EXERCISE: The exercise calls for every entry that follows to be repeated exactly.

LISTED ENTRIES:

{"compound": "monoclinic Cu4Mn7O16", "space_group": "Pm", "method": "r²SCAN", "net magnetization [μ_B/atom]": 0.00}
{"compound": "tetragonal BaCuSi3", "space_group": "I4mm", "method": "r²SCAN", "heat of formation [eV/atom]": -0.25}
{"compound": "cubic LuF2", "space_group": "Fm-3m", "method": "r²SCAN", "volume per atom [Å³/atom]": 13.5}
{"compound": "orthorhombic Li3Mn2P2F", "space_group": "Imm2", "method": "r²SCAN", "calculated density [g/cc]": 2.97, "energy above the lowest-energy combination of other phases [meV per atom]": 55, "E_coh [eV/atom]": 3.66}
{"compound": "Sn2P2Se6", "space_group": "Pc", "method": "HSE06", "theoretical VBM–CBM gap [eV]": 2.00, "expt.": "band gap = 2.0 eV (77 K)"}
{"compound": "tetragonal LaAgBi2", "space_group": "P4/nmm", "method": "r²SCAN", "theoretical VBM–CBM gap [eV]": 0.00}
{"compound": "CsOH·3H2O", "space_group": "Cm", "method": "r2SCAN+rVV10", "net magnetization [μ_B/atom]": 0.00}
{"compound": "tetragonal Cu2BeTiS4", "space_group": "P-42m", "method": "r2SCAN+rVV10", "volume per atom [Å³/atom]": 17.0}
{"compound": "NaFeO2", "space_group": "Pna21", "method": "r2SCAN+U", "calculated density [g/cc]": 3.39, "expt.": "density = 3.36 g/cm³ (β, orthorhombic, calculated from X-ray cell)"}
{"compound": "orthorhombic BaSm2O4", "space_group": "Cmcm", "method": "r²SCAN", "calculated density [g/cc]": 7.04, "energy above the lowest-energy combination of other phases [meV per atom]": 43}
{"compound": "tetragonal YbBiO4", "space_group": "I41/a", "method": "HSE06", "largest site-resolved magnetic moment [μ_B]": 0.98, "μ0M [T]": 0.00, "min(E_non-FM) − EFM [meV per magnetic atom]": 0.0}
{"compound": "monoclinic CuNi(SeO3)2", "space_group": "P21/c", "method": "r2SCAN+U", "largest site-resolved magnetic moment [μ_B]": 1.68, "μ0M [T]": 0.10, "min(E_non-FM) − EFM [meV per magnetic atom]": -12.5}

WRITTEN ANSWER:
{"compound": "monoclinic Cu4Mn7O16", "space_group": "Pm", "method": "r²SCAN", "net magnetization [μ_B/atom]": 0.00}
{"compound": "tetragonal BaCuSi3", "space_group": "I4mm", "method": "r²SCAN", "heat of formation [eV/atom]": -0.25}
{"compound": "cubic LuF2", "space_group": "Fm-3m", "method": "r²SCAN", "volume per atom [Å³/atom]": 13.5}
{"compound": "orthorhombic Li3Mn2P2F", "space_group": "Imm2", "method": "r²SCAN", "calculated density [g/cc]": 2.97, "energy above the lowest-energy combination of other phases [meV per atom]": 55, "E_coh [eV/atom]": 3.66}
{"compound": "Sn2P2Se6", "space_group": "Pc", "method": "HSE06", "theoretical VBM–CBM gap [eV]": 2.00, "expt.": "band gap = 2.0 eV (77 K)"}
{"compound": "tetragonal LaAgBi2", "space_group": "P4/nmm", "method": "r²SCAN", "theoretical VBM–CBM gap [eV]": 0.00}
{"compound": "CsOH·3H2O", "space_group": "Cm", "method": "r2SCAN+rVV10", "net magnetization [μ_B/atom]": 0.00}
{"compound": "tetragonal Cu2BeTiS4", "space_group": "P-42m", "method": "r2SCAN+rVV10", "volume per atom [Å³/atom]": 17.0}
{"compound": "NaFeO2", "space_group": "Pna21", "method": "r2SCAN+U", "calculated density [g/cc]": 3.39, "expt.": "density = 3.36 g/cm³ (β, orthorhombic, calculated from X-ray cell)"}
{"compound": "orthorhombic BaSm2O4", "space_group": "Cmcm", "method": "r²SCAN", "calculated density [g/cc]": 7.04, "energy above the lowest-energy combination of other phases [meV per atom]": 43}
{"compound": "tetragonal YbBiO4", "space_group": "I41/a", "method": "HSE06", "largest site-resolved magnetic moment [μ_B]": 0.98, "μ0M [T]": 0.00, "min(E_non-FM) − EFM [meV per magnetic atom]": 0.0}
{"compound": "monoclinic CuNi(SeO3)2", "space_group": "P21/c", "method": "r2SCAN+U", "largest site-resolved magnetic moment [μ_B]": 1.68, "μ0M [T]": 0.10, "min(E_non-FM) − EFM [meV per magnetic atom]": -12.5}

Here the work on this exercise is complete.